But they're also strongly related to thread safety, so it's an understandable mixup. In fact, I view thread safety as a matter of preventing the observation of broken invariants, where even a non-atomic Int is considered to have its invariants temporarily broken while a thread is modifying it. So at its core, it ends up being the same issue.

SwiftUI would, at best, only be shifting the problem though. It's no longer about the main "UI" runloop, but you still need to entertain the main "State" runloop. With so many independent pieces (users, networks, etc), we eventually ends up with synchronization somewhere. It'd be nice if we can push it all the way into OS so that it's not our problem, but SwiftUI hasn't gone that far yet.

That said, SwiftUI requires a lot less synchronization, so I'm not sure whether await would be on noise or signal side.

1 Like

I’m not an expert in the terminology here.
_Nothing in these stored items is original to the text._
Within ML-r2SCAN with HSE06 band edges, InGaAs2(001) with a Co overlayer (remark: this method failed a lab check) is found to have an n-SBH of 0.02 eV.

Properties predicted by machine learning for possibly hypothetical materials.

When the (210) surface of Ti2MoN4 (Pmma) is calculated with ML-DFT-r2SCAN, the surface energy is 1.80 J/m2.
When the Zr_Ti + Ti_Zr antisite pair in orthorhombic Zr$_2$TiN$_2$ (No. 71) (charge: 0) is calculated with ML-DFT-r2SCAN, the ΔE for site exchange of a nearby atom pair is 0.57 eV.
- PrSbO4 (P2_1/c): ML-r²SCAN ω$_{LO}$,max at Γ 766 cm⁻¹
- PdTlF5 (C2/c): ML-r2SCAN shifted to the HSE06 gap zero-frequency electronic refractive index 1.9
- Ag$_2$CdSSe$_3$Sn (Cm): ML-r2SCAN+rVV10 cohesive energy E$_c$ including the spin-orbit interaction 3.1 eV per atom
- CoMn$_2$O$_5$ (Cmcm): ML-r2SCAN+U paramagnetic Curie–Weiss temperature -55 K
- CrIn$_3$Rh$_2$Ti$_2$ (Amm2): ML-r²SCAN bulk modulus 123 GPa
- H$_{10}$I$_3$LuNS$_4$ (P-1): ML-r2SCAN + SOC VB spin splitting 0.0 meV
- I-42d silver aluminum selenide (101)/F-43m gallium arsenide (110): ML-r2SCAN+rVV10 interface dipole potential 0.2 eV
- Ba$_{10}$InMg$_3$Zn$_2$ (Cmmm): ML-r²SCAN optical dielectric constant (imaginary part, 633 nm) 9
- Gd$_2$O$_{14}$PdS$_2$Te$_2$ (P-1): ML-r2SCAN+U largest atom-resolved magnetic moment 7 Bohr magnetons
- BaCuMn$_2$ (Cmcm): ML-r²SCAN product of resistivity and mean free path 30 ×10⁻¹⁶ Ω m²
- Ca$_3$Ga$_9$Ir$_2$ (Immm): ML-r²SCAN mass density 7.3 g cm⁻³
- spinel Lu$_2$MnSe$_4$: ML-r2SCAN+rVV10 largest gap in the phonon spectrum 7 cm⁻¹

I was attempting to distinguish between code that runs like this (with time progressing downward):

// do something
//      ↓
// call foo()
//      ↓
// do something
//      ↓
// use result of foo

And code that runs like this:

// do something
//      ↓
// call foo()  – – – – → foo does something
//      ↓                      ↓
// do something          foo continues doing things
//      ↓                      ↓
// use result of foo  ←  foo returns

The first example I would call “linear” or “single-path” or “synchronous”. If foo is a regular function, that’s the behavior you get. Also, if foo is asynchronous but called with await (as proposed), that’s also what you get. Things happen one after another.

The second example I would call “parallel” or “concurrent” or “asynchronous”. Things are happening at the same time in different functions.
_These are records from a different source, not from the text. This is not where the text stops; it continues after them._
ML-r2SCAN predicts that a neutral Bi vacancy in BiTaS4 (space group P-1) (Bi-rich) has a formation energy of 2.7 eV.

ML-r2SCAN with HSE06 band edges gives W on Nb's site in BiNbS4 (space group P-1) (in the growth that favours it most) (remark: further charges may be stable) a formation energy for EF in the middle of the band gap of 0.2 eV.

ML-r2SCAN+rVV10 with HSE06 band edges gives Bi2Te3(0001) on top of rhombohedral Ga2O3(0001) a VBO (film relative to the substrate) of 1.7 eV.

ML-r2SCAN predicts that a neutral In vacancy defect (Vac_In) in orthorhombic Ho1 In4 Ni1 (space group Cmcm, no. 63) (in the indium-rich limit) has a formation energy of 0.8 eV.

ML-r2SCAN predicts that a largely disordered Zn3Ca electrode on amorphous HfO2 (remark: a learned potential made the glass; this method failed a lab check) has an effective work function of the metal on the dielectric of 3.4 eV.

ML-r2SCAN predicts that the (112) tetragonal Mg4 Ti1 Zr3 surface (space group P4/mmm, no. 123) has an electron work function of 3.9 eV.

ML-r2SCAN+rVV10 with HSE06 band edges predicts that the interface between Rh(111) and matlockite-type LaOBr(001) has a Schottky barrier to the conduction band of 1.7 eV.

ML-r2SCAN with HSE06 band edges predicts that a Ga interstitial (Ga_i) in rhombohedral Ga2 O3 (space group R-3c, no. 167) (at the chemical potential limit most favorable to the defect) (remark: further charges may be stable) has a formation energy for EF in the middle of the band gap of 0.4 eV.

The same issue: that it matters where the suspension points are. However you slice it, a small error in invariant preservation can be catastrophic.

So, I repeat, there's more risk in omitting async than (likely) in omitting try.

1 Like

I repeat my request.

Could you please provide an example where the outcome would or could be different by calling and awaiting an async function, versus calling a synchronous function that does the same thing without suspending?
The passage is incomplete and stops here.